Ringfort (Rath), Ballygowney, Co. Kilkenny
Co. Kilkenny |
Ringforts
On a west-facing valley slope in Ballygowney, County Kilkenny, a nearly complete ring of raised earth marks out a space that has been enclosed, in one form or another, for well over a thousand years.
The enclosure is modest in scale, roughly twenty-five metres across, but its form is legible enough: a low earthen bank, about three metres wide and rising a metre above the interior, paired with an external fosse, the term for the ditched depression dug to create the bank material in the first place. Together, bank and fosse define the classic profile of a rath, the most common type of Early Medieval farmstead in Ireland, typically dating from somewhere between the sixth and tenth centuries.
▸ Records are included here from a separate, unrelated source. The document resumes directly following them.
DFT results

PBEsol gives In2GaAlSe4 (C2) (+3% biaxial strain in the (001) plane) a lowest zone-center optical phonon frequency (negative if imaginary) of 25.35 1/cm, a direction-averaged optical dielectric constant of 10.09 and an orientationally averaged refractive index in the long-wavelength limit of 3.177.
r2SCAN predicts that YAu4 (I4/mmm) has a calculated bandgap energy of 0.0 eV.
PET-OMat-S (machine-learned potential) gives tetragonal Mo$_{2}$Ni (I4/mcm) a formation energy from the elements of 0.1 eV atom⁻¹.
PBEsol predicts that cubic RbTcF$_{6}$ (Fm$\bar{3}$m) ((110) biaxial strain, ε = +1%) has a calculated bandgap energy of 0.0 eV.
LDA gives trigonal GaSiSb (P$\bar{3}$m1) (lattice parameters set to GaGeSb values) (remark: without LO-TO splitting) a highest-frequency Γ mode without LO–TO splitting of 393 1/cm.
MS2 gives trigonal KGeP (P3m1) a calculated bandgap energy of 1.2 eV.
SG4 gives tetragonal CsKS (P4$_{2}$/mmc) a cell volume per atom of 39 Å^3/atom.
PBEsol predicts that monoclinic LaCN$_{2}$Br (P2$_{1}$/m) has a direction-averaged optical dielectric constant of 5.286 and an orientationally averaged refractive index in the long-wavelength limit of 2.299.
r2SCAN gives orthorhombic Zr$_{2}$AuCu (Cmmm) a cell volume per atom of 18 Å^3/atom.
r2SCAN predicts that Sn3Si2Ge (Imm2) has a lowest zone-center optical phonon frequency (negative if imaginary) of 64.40 1/cm.
LDA gives HfTiRh2As2 (P-4m2) a maximum zone-centre phonon frequency ω$_{max}$ of the modelled cell of 278.8 1/cm.
LDA predicts that orthorhombic Sr$_{3}$GeO (Imma) has a cell volume per atom of 24 Å^3/atom. Experiment gives Sr3GeO (Pnma) a volume of 25.73 Å³/atom (diffraction).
With HSE, we obtain for antifluorite Na2Se (Fm-3m) an a-axis length of 6.795 Å. In the lab, it shows a = 6.81 Å (fluorite, X-ray diffraction). Calculations on Th7Rh3 (P63mc) with r2SCANh yield a V/N of 27.2 Å³ per atom. In experiments on it, the volume is 27.40 Å³/atom (diffraction). With GGA-PBE, we obtain for orthorhombic YF3 an a-axis length of 6.187 Å, a unit cell dimension b of 6.926 Å and a unit cell dimension c of 4.833 Å. In experiments on YF3 (Pnma), a = 6.367, b = 6.858, c = 4.393 Å (orthorhombic beta-YF3 type, 293 K, Pnma setting, X-ray diffraction, on the paper's own axes). With PBE0, we obtain for CdCs2Ge3S8 (P2_12_12_1, No. 19) (r2SCAN+rVV10 optimized structure) a calculated smallest direct gap of 4.13 eV. In the lab, it shows a band gap of 3.38 eV (orthorhombic). With LAK, we obtain for BaV2O8Se (Pnma, No. 62) (using the r²SCAN-relaxed structure) a calculated smallest direct gap of 2.29 eV. Experimentally, it has a band gap of 2.13 eV (powder, UV-vis diffuse reflectance). Calculations on alpha′-V2NaO5 with PBE+D3 yield an a-axis length of 3.597 Å, a unit cell dimension b of 11.276 Å and a unit cell dimension c of 4.790 Å. In experiments on it, a = 3.61 Å (X-ray diffraction, on the paper's own axes). With LDA, we obtain for rock-salt MgS a ΔHf of -1.54 eV atom⁻¹. In experiments on it, the formation enthalpy is -346 kJ/mol (298.15 K). Calculations on rhombohedral CsGeBr3 (R3m) with revTPSS yield a ΔHf of -1.17 eV atom⁻¹. Calculations on Bi2Ge3O9 (P6_3/m, No. 176) with B3LYP yield an effective isotropic shear modulus μ of 29.3 GPa, a polycrystalline Young's modulus E of 68.3 GPa, an isotropic Poisson's ratio of 0.165, a C11 of 86.5 GPa, a C12 of 5.4 GPa and a C13 of 17.0 GPa. Calculations on rock-salt PbSe with HSE06+D3 yield an εs of 130.0. Experimentally, it has a static permittivity of 250 (298 K, from measured phonon frequencies via Lyddane-Sachs-Teller relation). With r²SCAN, we obtain for B2 HfCo (Pm-3m) a magnetic moment per atom of 0.48 Bohr magnetons per atom. Calculations on Hg2Pt (P4/mmm, No. 123) with vdW-DF2 yield an a-axis length of 5.046 Å and a unit cell dimension c of 3.110 Å. As measured, Hg2Pt (P4/mmm) has a = 4.68, c = 2.91 Å.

DFT results

At the r2SCAN+rVV10 level, OsSrO5 (P2_1/c) shows a heat of formation of -1.69 eV per atom. According to r²SCAN, sudburyite (PdSb) has a heat of formation of -0.43 eV per atom. According to r²SCAN, Cs2Ba2Te3 (I213) has a heat of formation of -1.67 eV per atom. According to r2SCAN+rVV10, Ni3Th3Sb4 (I-43d) has a heat of formation of -1.01 eV per atom. At the r²SCAN level, Al2Ni2Si (P3m1) shows a heat of formation of -0.60 eV per atom. According to r2SCAN+rVV10, In2ZrBr6 (P4/mnc) has a heat of formation of -1.24 eV per atom. According to r2SCAN+rVV10, SrCsBr3 (Pnma) has a heat of formation of -2.28 eV per atom. According to r2SCAN+rVV10, CdHg2Cl6 (P-31m) has a heat of formation of -1.02 eV per atom. At the r2SCAN+rVV10 level, VMo4B2As (I4/mcm) shows a heat of formation of -0.47 eV per atom. According to PBE, ZnCu3Te4 (P-3m1) has a heat of formation of -0.11 eV per atom. According to r²SCAN, half-Heusler ScPtSb (F-43m) has a heat of formation of -1.31 eV per atom. At the r2SCAN+rVV10 level, AuRaAs (P-6m2) shows a heat of formation of -0.97 eV per atom. At the r2SCAN+D4 level, FeOCl-type ZrNBr shows a heat of formation of -1.92 eV per atom. At the r²SCAN level, LaNaGe (Pnma) shows a heat of formation of -0.58 eV per atom. According to r2SCAN+rVV10, IrCoNa2S4 (P2/m) has a heat of formation of -0.84 eV per atom. At the r²SCAN level, CsLi3Pt6 (P-31m) shows a heat of formation of -0.53 eV per atom. At the r2SCAN+rVV10 level, Ca3PF3 (Pm-3m) shows a heat of formation of -2.88 eV per atom. According to r²SCAN, MgPbTeO6 (P312) has a heat of formation of -1.49 eV per atom. At the r²SCAN level, Si4BC4P (R3m) shows a heat of formation of -0.28 eV per atom. At the r2SCAN+rVV10 level, HgPbCl6 (C2) shows a heat of formation of -0.86 eV per atom. In experiments on LaPt (Cmcm), the formation enthalpy is -199 kJ/mol, or -1.03 eV/atom (298 K, high temperature calorimetry). At the r2SCAN+rVV10 level, LaPt (Cmcm) shows a heat of formation of -1.24 eV per atom. According to r²SCAN, CuTlF3 (I4/mcm) has a heat of formation of -1.91 eV per atom. According to r2SCAN+rVV10, In2CuLiSe4 (I-4) has a heat of formation of -0.78 eV per atom. At the r2SCAN+rVV10 level, BaGe2 (P6/mmm) shows a heat of formation of -0.56 eV per atom.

What survives here is a fairly faithful outline, even if time and agriculture have taken their toll. The fosse, which runs around the outside of the bank at roughly four metres wide, becomes less distinct in the southern and western sectors, where the slope and soil conditions may have allowed it to silt and settle more readily. More visibly disruptive is a field boundary that cuts across the eastern quadrant on a northwest-to-southeast line, running along the perimeter and damaging both bank and fosse where it meets them. This is a familiar story with ringforts across Ireland: they survived millennia of use and abandonment, only to be partially undone by the practical geometry of later land division. The steep gradient of the hillside gives the site a slightly awkward orientation, the interior tilting westward down into the valley rather than sitting on level ground, which may say something about why this particular patch of slope was chosen, commanding a view of the valley below while remaining sheltered from the east.